Exercise aim: In the data below, one line contains "AuZn2TlO4 & R-3m, No." and a later one contains "Ti3Al2O5 & C2/c, No.". Print both, with every line between them, exactly and alone.

*** Opening Materials provided ***

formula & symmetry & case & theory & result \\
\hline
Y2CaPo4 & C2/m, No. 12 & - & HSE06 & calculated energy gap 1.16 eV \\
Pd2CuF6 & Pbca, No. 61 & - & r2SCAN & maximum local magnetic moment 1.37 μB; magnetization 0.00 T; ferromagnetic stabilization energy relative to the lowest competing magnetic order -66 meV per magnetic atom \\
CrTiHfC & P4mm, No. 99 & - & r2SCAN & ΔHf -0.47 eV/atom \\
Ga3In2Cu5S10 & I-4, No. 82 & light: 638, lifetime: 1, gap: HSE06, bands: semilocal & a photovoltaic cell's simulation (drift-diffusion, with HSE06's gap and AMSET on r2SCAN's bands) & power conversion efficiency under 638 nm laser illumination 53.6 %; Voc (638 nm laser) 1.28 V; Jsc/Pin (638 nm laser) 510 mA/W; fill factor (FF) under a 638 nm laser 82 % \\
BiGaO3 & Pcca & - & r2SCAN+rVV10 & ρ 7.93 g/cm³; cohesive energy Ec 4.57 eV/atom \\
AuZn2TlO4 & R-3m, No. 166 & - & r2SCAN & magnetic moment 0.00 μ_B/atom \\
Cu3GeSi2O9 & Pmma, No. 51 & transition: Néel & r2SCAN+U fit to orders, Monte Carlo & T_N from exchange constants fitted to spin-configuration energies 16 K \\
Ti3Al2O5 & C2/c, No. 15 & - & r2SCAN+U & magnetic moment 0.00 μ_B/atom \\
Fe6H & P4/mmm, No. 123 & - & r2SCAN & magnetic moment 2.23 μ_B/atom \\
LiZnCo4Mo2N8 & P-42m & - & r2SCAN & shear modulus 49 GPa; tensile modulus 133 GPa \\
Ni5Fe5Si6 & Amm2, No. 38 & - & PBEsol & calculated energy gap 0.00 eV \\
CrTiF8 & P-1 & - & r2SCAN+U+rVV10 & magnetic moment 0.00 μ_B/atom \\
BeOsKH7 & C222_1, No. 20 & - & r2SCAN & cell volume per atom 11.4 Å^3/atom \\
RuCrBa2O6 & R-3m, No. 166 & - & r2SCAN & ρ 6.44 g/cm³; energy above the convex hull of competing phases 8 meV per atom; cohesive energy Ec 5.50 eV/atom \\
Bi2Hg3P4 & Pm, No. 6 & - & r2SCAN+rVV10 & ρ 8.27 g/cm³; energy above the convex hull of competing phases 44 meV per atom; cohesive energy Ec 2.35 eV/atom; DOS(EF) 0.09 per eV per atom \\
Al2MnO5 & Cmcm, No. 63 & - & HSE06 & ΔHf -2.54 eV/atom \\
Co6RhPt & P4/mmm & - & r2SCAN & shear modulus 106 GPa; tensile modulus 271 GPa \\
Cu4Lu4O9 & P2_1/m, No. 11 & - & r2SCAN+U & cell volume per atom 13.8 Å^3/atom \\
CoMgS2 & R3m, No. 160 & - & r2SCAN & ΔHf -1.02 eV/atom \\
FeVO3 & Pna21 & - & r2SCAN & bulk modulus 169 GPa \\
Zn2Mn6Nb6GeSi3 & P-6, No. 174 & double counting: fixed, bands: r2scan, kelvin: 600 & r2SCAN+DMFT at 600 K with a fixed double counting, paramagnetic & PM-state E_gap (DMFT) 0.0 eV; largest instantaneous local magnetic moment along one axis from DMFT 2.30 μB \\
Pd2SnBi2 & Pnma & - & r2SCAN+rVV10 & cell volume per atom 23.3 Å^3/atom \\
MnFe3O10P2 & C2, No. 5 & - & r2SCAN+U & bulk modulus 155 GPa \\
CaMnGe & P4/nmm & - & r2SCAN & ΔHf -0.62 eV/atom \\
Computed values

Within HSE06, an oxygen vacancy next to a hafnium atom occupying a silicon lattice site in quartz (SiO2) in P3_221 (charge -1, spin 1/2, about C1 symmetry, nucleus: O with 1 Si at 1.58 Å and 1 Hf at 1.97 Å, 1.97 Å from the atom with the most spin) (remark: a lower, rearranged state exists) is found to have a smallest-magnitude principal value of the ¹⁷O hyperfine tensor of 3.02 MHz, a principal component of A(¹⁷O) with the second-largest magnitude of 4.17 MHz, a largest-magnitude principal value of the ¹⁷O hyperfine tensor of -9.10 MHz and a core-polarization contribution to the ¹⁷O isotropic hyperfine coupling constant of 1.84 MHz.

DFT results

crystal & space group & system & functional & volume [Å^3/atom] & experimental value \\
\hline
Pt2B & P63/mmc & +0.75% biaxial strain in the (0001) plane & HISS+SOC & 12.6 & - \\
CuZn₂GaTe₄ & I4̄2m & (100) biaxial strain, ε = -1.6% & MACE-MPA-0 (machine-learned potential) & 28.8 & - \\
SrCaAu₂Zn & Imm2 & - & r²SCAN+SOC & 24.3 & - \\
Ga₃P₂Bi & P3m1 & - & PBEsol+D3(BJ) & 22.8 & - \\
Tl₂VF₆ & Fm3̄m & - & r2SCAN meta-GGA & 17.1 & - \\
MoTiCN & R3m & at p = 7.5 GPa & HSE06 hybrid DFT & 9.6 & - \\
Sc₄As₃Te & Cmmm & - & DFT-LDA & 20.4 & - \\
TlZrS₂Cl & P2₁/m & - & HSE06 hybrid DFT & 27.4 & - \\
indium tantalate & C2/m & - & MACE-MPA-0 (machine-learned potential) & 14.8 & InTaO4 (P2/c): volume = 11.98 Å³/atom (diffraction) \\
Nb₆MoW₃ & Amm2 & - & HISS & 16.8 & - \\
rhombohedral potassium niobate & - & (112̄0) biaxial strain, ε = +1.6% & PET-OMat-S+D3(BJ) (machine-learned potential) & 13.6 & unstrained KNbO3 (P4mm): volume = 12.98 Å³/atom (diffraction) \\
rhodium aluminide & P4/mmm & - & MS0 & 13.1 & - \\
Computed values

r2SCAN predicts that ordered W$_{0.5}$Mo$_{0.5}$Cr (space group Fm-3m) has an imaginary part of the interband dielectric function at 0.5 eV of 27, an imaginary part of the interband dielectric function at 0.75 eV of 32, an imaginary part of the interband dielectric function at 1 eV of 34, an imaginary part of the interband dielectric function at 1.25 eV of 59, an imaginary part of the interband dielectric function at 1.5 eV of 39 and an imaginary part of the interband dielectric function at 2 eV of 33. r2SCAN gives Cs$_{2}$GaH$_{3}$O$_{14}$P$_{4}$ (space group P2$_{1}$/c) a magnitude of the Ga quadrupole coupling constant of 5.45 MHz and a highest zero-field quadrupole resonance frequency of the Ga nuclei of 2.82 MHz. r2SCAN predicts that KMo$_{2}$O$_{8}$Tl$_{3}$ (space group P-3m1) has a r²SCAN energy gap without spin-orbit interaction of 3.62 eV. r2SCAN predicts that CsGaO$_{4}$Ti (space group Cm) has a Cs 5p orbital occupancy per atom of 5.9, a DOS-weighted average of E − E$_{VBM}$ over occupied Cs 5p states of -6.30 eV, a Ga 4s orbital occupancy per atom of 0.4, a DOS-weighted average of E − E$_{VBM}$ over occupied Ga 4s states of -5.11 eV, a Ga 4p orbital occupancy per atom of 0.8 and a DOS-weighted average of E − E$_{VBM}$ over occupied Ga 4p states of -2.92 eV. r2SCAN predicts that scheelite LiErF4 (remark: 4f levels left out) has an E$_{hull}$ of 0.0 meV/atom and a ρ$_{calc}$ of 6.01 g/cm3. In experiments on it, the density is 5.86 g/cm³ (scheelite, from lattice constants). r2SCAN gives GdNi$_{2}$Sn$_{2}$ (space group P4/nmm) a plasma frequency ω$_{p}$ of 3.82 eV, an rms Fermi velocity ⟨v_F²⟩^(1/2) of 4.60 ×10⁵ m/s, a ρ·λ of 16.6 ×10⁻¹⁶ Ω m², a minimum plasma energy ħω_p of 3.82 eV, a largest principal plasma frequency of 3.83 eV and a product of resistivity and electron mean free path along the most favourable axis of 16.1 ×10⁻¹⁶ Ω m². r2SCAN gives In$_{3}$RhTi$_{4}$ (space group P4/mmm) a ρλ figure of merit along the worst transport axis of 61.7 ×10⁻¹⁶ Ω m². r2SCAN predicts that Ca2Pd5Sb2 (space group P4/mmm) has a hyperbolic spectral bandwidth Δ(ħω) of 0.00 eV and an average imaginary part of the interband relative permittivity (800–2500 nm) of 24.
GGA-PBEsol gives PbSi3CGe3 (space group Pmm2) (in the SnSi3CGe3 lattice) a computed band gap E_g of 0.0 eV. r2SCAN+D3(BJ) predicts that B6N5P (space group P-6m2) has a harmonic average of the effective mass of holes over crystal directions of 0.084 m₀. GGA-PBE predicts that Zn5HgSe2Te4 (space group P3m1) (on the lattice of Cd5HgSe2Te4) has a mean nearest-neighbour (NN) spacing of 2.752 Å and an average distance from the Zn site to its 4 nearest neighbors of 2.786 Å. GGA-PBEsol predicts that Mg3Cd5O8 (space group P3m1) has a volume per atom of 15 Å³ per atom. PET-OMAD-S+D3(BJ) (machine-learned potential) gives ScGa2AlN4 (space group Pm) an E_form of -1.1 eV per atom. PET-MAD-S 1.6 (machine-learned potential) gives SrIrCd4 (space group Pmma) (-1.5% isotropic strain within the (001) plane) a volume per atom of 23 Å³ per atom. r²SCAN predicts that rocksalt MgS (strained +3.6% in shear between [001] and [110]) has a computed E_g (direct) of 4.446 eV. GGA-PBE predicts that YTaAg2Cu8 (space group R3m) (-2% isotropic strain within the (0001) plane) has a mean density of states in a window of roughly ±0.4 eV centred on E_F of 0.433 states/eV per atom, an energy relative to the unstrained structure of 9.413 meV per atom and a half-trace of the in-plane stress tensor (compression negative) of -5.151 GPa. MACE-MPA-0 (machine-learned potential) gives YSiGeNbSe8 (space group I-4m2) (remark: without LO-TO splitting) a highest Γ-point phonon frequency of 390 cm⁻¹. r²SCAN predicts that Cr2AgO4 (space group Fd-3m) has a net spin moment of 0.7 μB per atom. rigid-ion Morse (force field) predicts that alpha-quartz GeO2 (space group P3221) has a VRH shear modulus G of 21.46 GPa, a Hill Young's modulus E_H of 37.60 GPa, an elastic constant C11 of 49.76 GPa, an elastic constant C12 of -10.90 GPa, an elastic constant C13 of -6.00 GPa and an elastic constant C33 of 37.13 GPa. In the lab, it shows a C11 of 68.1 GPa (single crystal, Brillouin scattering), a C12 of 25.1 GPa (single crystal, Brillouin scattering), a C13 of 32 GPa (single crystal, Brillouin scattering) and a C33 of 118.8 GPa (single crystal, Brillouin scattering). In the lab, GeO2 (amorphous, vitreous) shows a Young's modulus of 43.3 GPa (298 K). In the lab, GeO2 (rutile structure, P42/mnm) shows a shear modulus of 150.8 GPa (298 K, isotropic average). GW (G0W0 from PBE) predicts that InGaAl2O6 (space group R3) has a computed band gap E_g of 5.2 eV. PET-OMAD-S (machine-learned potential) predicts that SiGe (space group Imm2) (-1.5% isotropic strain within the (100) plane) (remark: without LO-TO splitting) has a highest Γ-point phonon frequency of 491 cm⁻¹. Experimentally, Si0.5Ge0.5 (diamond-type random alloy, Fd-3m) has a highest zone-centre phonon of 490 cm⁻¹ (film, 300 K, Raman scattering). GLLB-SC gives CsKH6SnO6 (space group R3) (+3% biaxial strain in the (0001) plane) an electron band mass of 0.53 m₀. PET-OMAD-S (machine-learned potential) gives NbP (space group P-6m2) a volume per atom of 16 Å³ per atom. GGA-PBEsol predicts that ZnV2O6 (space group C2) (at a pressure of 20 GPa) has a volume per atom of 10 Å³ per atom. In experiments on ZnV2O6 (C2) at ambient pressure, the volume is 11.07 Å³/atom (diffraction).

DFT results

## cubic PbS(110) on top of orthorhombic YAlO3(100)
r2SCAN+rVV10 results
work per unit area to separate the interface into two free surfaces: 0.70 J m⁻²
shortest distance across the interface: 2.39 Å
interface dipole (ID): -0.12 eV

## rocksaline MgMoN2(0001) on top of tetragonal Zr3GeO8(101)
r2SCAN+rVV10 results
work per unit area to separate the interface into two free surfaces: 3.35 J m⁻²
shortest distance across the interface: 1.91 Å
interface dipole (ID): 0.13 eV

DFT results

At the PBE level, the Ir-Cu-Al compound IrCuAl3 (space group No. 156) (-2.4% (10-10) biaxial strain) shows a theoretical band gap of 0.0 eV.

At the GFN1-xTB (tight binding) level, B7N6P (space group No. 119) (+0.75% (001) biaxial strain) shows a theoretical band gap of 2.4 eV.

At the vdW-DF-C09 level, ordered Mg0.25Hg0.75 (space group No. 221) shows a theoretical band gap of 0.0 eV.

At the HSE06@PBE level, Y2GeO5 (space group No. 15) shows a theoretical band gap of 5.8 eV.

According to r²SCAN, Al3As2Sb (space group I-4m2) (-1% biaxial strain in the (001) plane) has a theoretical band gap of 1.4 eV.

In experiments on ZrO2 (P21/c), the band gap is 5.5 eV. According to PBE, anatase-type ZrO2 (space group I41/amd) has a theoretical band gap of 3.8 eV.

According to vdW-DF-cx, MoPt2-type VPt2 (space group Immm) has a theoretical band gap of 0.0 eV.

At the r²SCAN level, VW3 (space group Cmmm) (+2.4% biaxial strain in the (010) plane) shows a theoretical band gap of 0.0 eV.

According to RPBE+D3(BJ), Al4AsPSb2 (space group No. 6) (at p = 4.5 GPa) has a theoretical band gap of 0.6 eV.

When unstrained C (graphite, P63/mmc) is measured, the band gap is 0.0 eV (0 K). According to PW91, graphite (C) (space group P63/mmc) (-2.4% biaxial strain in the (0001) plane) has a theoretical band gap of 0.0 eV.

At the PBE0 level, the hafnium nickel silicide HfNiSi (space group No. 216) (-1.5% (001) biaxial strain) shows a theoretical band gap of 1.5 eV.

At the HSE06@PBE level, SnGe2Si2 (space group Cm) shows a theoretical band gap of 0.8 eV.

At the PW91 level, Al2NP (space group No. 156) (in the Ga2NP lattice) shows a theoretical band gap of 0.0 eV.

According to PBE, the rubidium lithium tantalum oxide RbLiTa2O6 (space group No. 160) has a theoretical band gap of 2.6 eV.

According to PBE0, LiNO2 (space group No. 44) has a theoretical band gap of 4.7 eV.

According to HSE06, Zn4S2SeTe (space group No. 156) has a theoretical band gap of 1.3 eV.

*** Closing Materials provided ***

Exercise answer:
AuZn2TlO4 & R-3m, No. 166 & - & r2SCAN & magnetic moment 0.00 μ_B/atom \\
Cu3GeSi2O9 & Pmma, No. 51 & transition: Néel & r2SCAN+U fit to orders, Monte Carlo & T_N from exchange constants fitted to spin-configuration energies 16 K \\
Ti3Al2O5 & C2/c, No. 15 & - & r2SCAN+U & magnetic moment 0.00 μ_B/atom \\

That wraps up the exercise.